Thursday, June 29, 2006

constness of it all

As a designer of libraries and code that others use, I have come to an impasse with Java. I am convinced that it was originally designed for ultimate portability and application development and not for efficiency and library design. One sticking point that has bothered me since I got JDK 1.0 back in 1996 was the absence of const, commonplace in C/C++. const keyword means something is not allowed to be changed (barring any void* hacks).

So if someone writes:

const char *p;

You know that this is a pointer to a char array that cannot be changed. But const is not always this easy to understand, lets look at this example:

const char *const p;


This means that the pointer contents cannot be changed and the pointer value (memory location of the char data) cannot be changed. Further you can really complicate things with:

const char *const get(const char *const) const;

Here a class member function accepts a pointer to a char array that cannot be changed and pointer that cannot be reassigned, it returns the same and on top of that the class data cannot change. Little much but const can be a beautiful thing in the hands of an interface designer.

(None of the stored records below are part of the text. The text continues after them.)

DFT results

Ge1 Ni1 Ru1 Si1 Sr1 in P-4m2, no. 115, 2 + 2 superlattice | SevenNet-0 (machine-learned potential) | shear modulus (Hill average) 31.39 GPa | Young's modulus (Hill average) 81.77 GPa | Poisson's ratio (Hill average) 0.302 | longitudinal speed of sound in a polycrystal 4.206 km/s | transverse speed of sound in a polycrystal 2.238 km/s | elastic Debye temperature 281.8 K
Ba1 Mg1 Pb1 in Pnma, no. 62 | PET-OMAD-S (machine-learned potential) | shear modulus (Hill average) 20.25 GPa | Young's modulus (Hill average) 48.88 GPa | highest zone-centre vibration of the computed cell 197.4 cm⁻¹ | Poisson's ratio (Hill average) 0.207 | longitudinal speed of sound in a polycrystal 2.949 km/s | transverse speed of sound in a polycrystal 1.792 km/s
USTe in P4/nmm | SevenNet-l3i5 (machine-learned potential) | shear modulus (Hill average) 21.46 GPa | Young's modulus (Hill average) 58.58 GPa | elastic constant C11 89.90 GPa | elastic constant C12 67.97 GPa | elastic constant C13 57.30 GPa | elastic constant C33 105.8 GPa
ordered ScIr₂Sn₀.₅Ge₀.₅ in P4/nmm, no. 129, 2 + 2 superlattice | GGA-PBEsol | shear modulus (Hill average) 90.23 GPa | Young's modulus (Hill average) 236.8 GPa | Poisson's ratio (Hill average) 0.312 | longitudinal speed of sound in a polycrystal 4.860 km/s | transverse speed of sound in a polycrystal 2.540 km/s | elastic Debye temperature 338.7 K
Pb3 Sn1 Te4 in C2/m, no. 12 | SevenNet-0 (machine-learned potential) | shear modulus (Hill average) 21.78 GPa | Young's modulus (Hill average) 55.13 GPa | highest zone-centre vibration of the computed cell 111.0 cm⁻¹ | Poisson's ratio (Hill average) 0.266 | longitudinal speed of sound in a polycrystal 3.024 km/s | transverse speed of sound in a polycrystal 1.708 km/s
BeCu2SiSe2S2 in Pm, 2 + 2 superlattice | PET-MAD-S 1.6 (machine-learned potential) | shear modulus (Hill average) 36.48 GPa | Young's modulus (Hill average) 94.22 GPa | Poisson's ratio (Hill average) 0.291 | longitudinal speed of sound in a polycrystal 5.296 km/s | transverse speed of sound in a polycrystal 2.874 km/s | elastic Debye temperature 363.2 K
Co1 Pt1 Ru1 V1 in Pmmm, no. 47 | MACE-MPA-0 (machine-learned potential) | shear modulus (Hill average) 143.8 GPa | Young's modulus (Hill average) 362.3 GPa | highest zone-centre vibration of the computed cell 205.2 cm⁻¹ | Poisson's ratio (Hill average) 0.260 | longitudinal speed of sound in a polycrystal 5.906 km/s | transverse speed of sound in a polycrystal 3.366 km/s
SrLiP in P-6m2 | HSE12 | shear modulus (Hill average) 32.83 GPa | Young's modulus (Hill average) 79.65 GPa | elastic constant C11 108.0 GPa | elastic constant C12 27.16 GPa | elastic constant C13 10.15 GPa | elastic constant C33 106.6 GPa
As1 Cu3 Se4 in P-43m, no. 215 | MACE-MPA-0 (machine-learned potential) | shear modulus (Hill average) 12.59 GPa | Young's modulus (Hill average) 34.99 GPa | elastic constant C11 65.98 GPa | elastic constant C12 46.24 GPa | elastic constant C44 14.82 GPa | highest zone-centre vibration of the computed cell 191.9 cm⁻¹ [measured: As1 Cu3 Se4 (I-42m): shear modulus 25.2 GPa (298 K, ultrasound), Young's modulus 70 GPa (298 K)]
CsKNbVN4 in F-43m, 1 + 1 superlattice | SevenNet-0 (machine-learned potential) | shear modulus (Hill average) 23.19 GPa | Young's modulus (Hill average) 64.94 GPa | elastic constant C11 124.6 GPa | elastic constant C12 100.7 GPa | elastic constant C44 36.06 GPa | highest zone-centre vibration of the computed cell 961.4 cm⁻¹
MgNbFeCo in P4/mmm, 2 + 2 superlattice | MACE-MPA-0 (machine-learned potential) | shear modulus (Hill average) 76.92 GPa | Young's modulus (Hill average) 198.9 GPa | Poisson's ratio (Hill average) 0.293 | longitudinal speed of sound in a polycrystal 6.175 km/s | transverse speed of sound in a polycrystal 3.340 km/s | elastic Debye temperature 460.8 K
RbCsKCu3P2 in R-3m, 2 + 2 superlattice | PET-OMat-S+D3(BJ) (machine-learned potential) | shear modulus (Hill average) 9.01 GPa | Young's modulus (Hill average) 24.30 GPa | elastic constant C11 39.82 GPa | elastic constant C12 13.95 GPa | elastic constant C13 21.77 GPa | elastic constant C33 53.17 GPa
LiAgP2 in Cc | MACE-MPA-0 (machine-learned potential) (remark: doubtful) | shear modulus (Hill average) 16.72 GPa | Young's modulus (Hill average) 44.85 GPa | highest zone-centre vibration of the computed cell 354.4 cm⁻¹ | Poisson's ratio (Hill average) 0.341 | longitudinal speed of sound in a polycrystal 4.117 km/s | transverse speed of sound in a polycrystal 2.022 km/s
Cu2InGaO4 in R-3m, 1 + 1 superlattice | SevenNet-0 (machine-learned potential) | shear modulus (Hill average) 31.22 GPa | Young's modulus (Hill average) 87.11 GPa | elastic constant C11 165.4 GPa | elastic constant C12 94.35 GPa | elastic constant C13 107.7 GPa | elastic constant C33 380.6 GPa
Al4 Co6 Fe1 Ni1 in Pmmm, no. 47, 1 + 1 superlattice | PET-OMat-S (machine-learned potential) | shear modulus (Hill average) 91.21 GPa | Young's modulus (Hill average) 233.6 GPa | Poisson's ratio (Hill average) 0.280 | longitudinal speed of sound in a polycrystal 6.564 km/s | transverse speed of sound in a polycrystal 3.626 km/s | elastic Debye temperature 533.1 K
Cu3FeS4 in P-43m | GGA-PBEsol | shear modulus (Hill average) 22.51 GPa | Young's modulus (Hill average) 57.91 GPa | elastic constant C11 85.60 GPa | elastic constant C12 24.88 GPa | elastic constant C44 18.40 GPa | highest zone-centre vibration of the computed cell 350.4 cm⁻¹
Al1 Au1 Ga2 La1 in Imm2, no. 44 | MACE-MPA-0 (machine-learned potential) | shear modulus (Hill average) 39.34 GPa | Young's modulus (Hill average) 101.1 GPa | highest zone-centre vibration of the computed cell 267.5 cm⁻¹ | Poisson's ratio (Hill average) 0.285 | longitudinal speed of sound in a polycrystal 4.057 km/s | transverse speed of sound in a polycrystal 2.225 km/s
As1 Mg1 P1 Si1 in I2₁2₁2₁, no. 24, 1 + 1 superlattice | PET-MAD-S 1.6 (machine-learned potential) | shear modulus (Hill average) 33.95 GPa | Young's modulus (Hill average) 86.97 GPa | highest zone-centre vibration of the computed cell 450.6 cm⁻¹ | Poisson's ratio (Hill average) 0.281 | longitudinal speed of sound in a polycrystal 6.130 km/s | transverse speed of sound in a polycrystal 3.384 km/s
Fe4 Ta1 Zn1 in F-43m, no. 216 | MACE-MPA-0 (machine-learned potential) | shear modulus (Hill average) 81.90 GPa | Young's modulus (Hill average) 214.1 GPa | elastic constant C11 277.3 GPa | elastic constant C12 138.5 GPa | elastic constant C44 91.46 GPa | Poisson's ratio (Hill average) 0.307
ordered HfZr₀.₅Ti₀.₅CSi in P1, no. 1, 2 + 2 superlattice | SevenNet-l3i5 (machine-learned potential) | shear modulus (Hill average) 84.42 GPa | Young's modulus (Hill average) 213.9 GPa | Poisson's ratio (Hill average) 0.267 | longitudinal speed of sound in a polycrystal 5.718 km/s | transverse speed of sound in a polycrystal 3.225 km/s | elastic Debye temperature 435.7 K
ordered Mo₀.₅W₀.₅N₂ in P-6m2, no. 187, 1 + 1 superlattice | PET-OMAD-S (machine-learned potential) | shear modulus (Hill average) 197.3 GPa | Young's modulus (Hill average) 496.3 GPa | elastic constant C11 517.7 GPa | elastic constant C12 192.4 GPa | elastic constant C13 218.1 GPa | elastic constant C33 868.2 GPa
YGaGe in P2/m, 1 + 1 superlattice | PET-OMAD-S (machine-learned potential) | shear modulus (Hill average) 39.30 GPa | Young's modulus (Hill average) 99.55 GPa | Poisson's ratio (Hill average) 0.266 | longitudinal speed of sound in a polycrystal 4.515 km/s | transverse speed of sound in a polycrystal 2.548 km/s | elastic Debye temperature 305.1 K
ordered PbSe₀.₅S₀.₅ in P-3m1, no. 164, 3 + 3 superlattice | SevenNet-0 (machine-learned potential) | shear modulus (Hill average) 20.77 GPa | Young's modulus (Hill average) 54.06 GPa | Poisson's ratio (Hill average) 0.301 | longitudinal speed of sound in a polycrystal 3.093 km/s | transverse speed of sound in a polycrystal 1.650 km/s | elastic Debye temperature 179.5 K
C1 Mo1 N1 Nb1 in P-6m2, no. 187, 4 + 4 superlattice | PET-OMat-S (machine-learned potential) | shear modulus (Hill average) 196.1 GPa | Young's modulus (Hill average) 488.0 GPa | Poisson's ratio (Hill average) 0.244 | longitudinal speed of sound in a polycrystal 8.397 km/s | transverse speed of sound in a polycrystal 4.883 km/s | elastic Debye temperature 728.6 K
ordered Mo₀.₅W₀.₅ in P4/nmm, no. 129, 4 + 4 superlattice | r²SCAN (remark: doubtful: differences from other cells or methods may come from unequal k-meshes, smearings or other settings) | shear modulus (Hill average) 135.1 GPa | Young's modulus (Hill average) 351.8 GPa
Fe3 Ni1 Pt4 in I4/mmm, no. 139 | EAM (force field) | shear modulus (Hill average) 55.05 GPa | Young's modulus (Hill average) 152.0 GPa | elastic constant C11 271.4 GPa | elastic constant C12 188.3 GPa | elastic constant C13 194.8 GPa | elastic constant C33 221.2 GPa
CrFeNi8 in P4/n, 2 + 2 superlattice | MEAM (force field) | shear modulus (Hill average) 76.18 GPa | Young's modulus (Hill average) 200.8 GPa | Poisson's ratio (Hill average) 0.318 | longitudinal speed of sound in a polycrystal 5.758 km/s | transverse speed of sound in a polycrystal 2.975 km/s | elastic Debye temperature 444.0 K
Fe3 Hf2 Ir1 Ti2 in P4mm, no. 99, 2 + 2 superlattice | PET-OMat-S (machine-learned potential) | shear modulus (Hill average) 66.89 GPa | Young's modulus (Hill average) 177.8 GPa | highest zone-centre vibration of the computed cell 312.1 cm⁻¹ | Poisson's ratio (Hill average) 0.330 | longitudinal speed of sound in a polycrystal 4.798 km/s | transverse speed of sound in a polycrystal 2.419 km/s
Sr3Ca3Zn2 in Pmmm, 1 + 1 superlattice | SevenNet-l3i5 (machine-learned potential) | shear modulus (Hill average) 10.86 GPa | Young's modulus (Hill average) 25.99 GPa | Poisson's ratio (Hill average) 0.197 | longitudinal speed of sound in a polycrystal 3.249 km/s | transverse speed of sound in a polycrystal 1.996 km/s | elastic Debye temperature 193.2 K
B4 W1 in Immm, no. 71 | PET-OMat-S (machine-learned potential) | shear modulus (Hill average) 197.3 GPa | Young's modulus (Hill average) 475.4 GPa | highest zone-centre vibration of the computed cell 847.0 cm⁻¹ | Poisson's ratio (Hill average) 0.205 | longitudinal speed of sound in a polycrystal 7.782 km/s | transverse speed of sound in a polycrystal 4.740 km/s
Cr3 Cu1 in Pm-3n, no. 223 | SevenNet-0 (machine-learned potential) | shear modulus (Hill average) 61.86 GPa | Young's modulus (Hill average) 170.4 GPa | elastic constant C11 341.6 GPa | elastic constant C12 176.5 GPa | elastic constant C44 50.92 GPa | highest zone-centre vibration of the computed cell 280.0 cm⁻¹
Ca1 Co1 Ge1 Ru1 Si1 in P4mm, no. 99, 1 + 1 superlattice | SevenNet-l3i5 (machine-learned potential) | shear modulus (Hill average) 38.58 GPa | Young's modulus (Hill average) 102.0 GPa | Poisson's ratio (Hill average) 0.322 | longitudinal speed of sound in a polycrystal 4.990 km/s | transverse speed of sound in a polycrystal 2.557 km/s | elastic Debye temperature 332.1 K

Let's take a simple example of a class that is a global cache that you cannot change:

class GlobalCache
{
public:
const ObjectData& get(const KeyName&) const;
};


Simple enough you give it a reference to a key object and it looks up and returns a constant ObjectData reference without changing its own contents. The fact that reference is used to pass data around is efficient because no memory is allocated/copied in the process. The method is const (the last const in that declaration) so nothing is written to the object during that call and the most important const of them all is the first one. It means that the data you get you cannot change in any way. Why is it important? You don't need to synchronize access to that object, in a multi-threaded environment you can have as many threads as you want reading that object without a need to synchronize it in any way.

There is no way to do this in java. The closest thing is to return a copy of the ObjectData (and ObjectData can be huge):

class GlobalCache
{
public:
public ObjectData get(const KeyName key) {
return new ObjectData(someinternalObjectaData;
}
};

Java has to make a copy of this object to guarantee consistency. If you return the actual object then anyone can change it which can have very unexpected results if the system is multi-threaded (object consistency is lost). Before you mention final keyword, remember that it means the reference cannot change and makes no guarantees about the object itself.

Not having a const means you need make a lot more complicated of a design to guarantee that the code behaves as intended (because you can never expect the users to do what is expected, they will always do what is not). This is one of the reasons java code tends to bloat in the class count area and it is never fun to have several classes doing what really one class should have done.

I am hoping in one of the upcoming java versions implements a const-like behavior (afterall 5.0 has template-like behavior)... More and more java is starting to look like C++. Funny how that happens.

2 comments:

Allan "Goldfish" Clark said...

Hi Alex;

That necessary copy, does that optimize using Copy-On-Write? Or is that also tossed out in a multicore architecture?

Alex Chachanashvili said...

It definitely still calls the constructor and tries to copy resources due to multithreading (since a thread may modify that object between the time of the call and the time of write). It forces you to design classes from interfaces which may be ok but gets to be a pain when using java IDEs like eclipse where F3 takes you to the definition of the method and you get the interface first then you have to do F4 to get hierarchy and then open your class and locate the method you need inside. It's pretty annoying. While it may be nitpicking it also increases the class count. I prefer the elegance of const and passing the reference explicitly which signals to people that the object is being viewed and to be aware of multithreaded issues that may occur.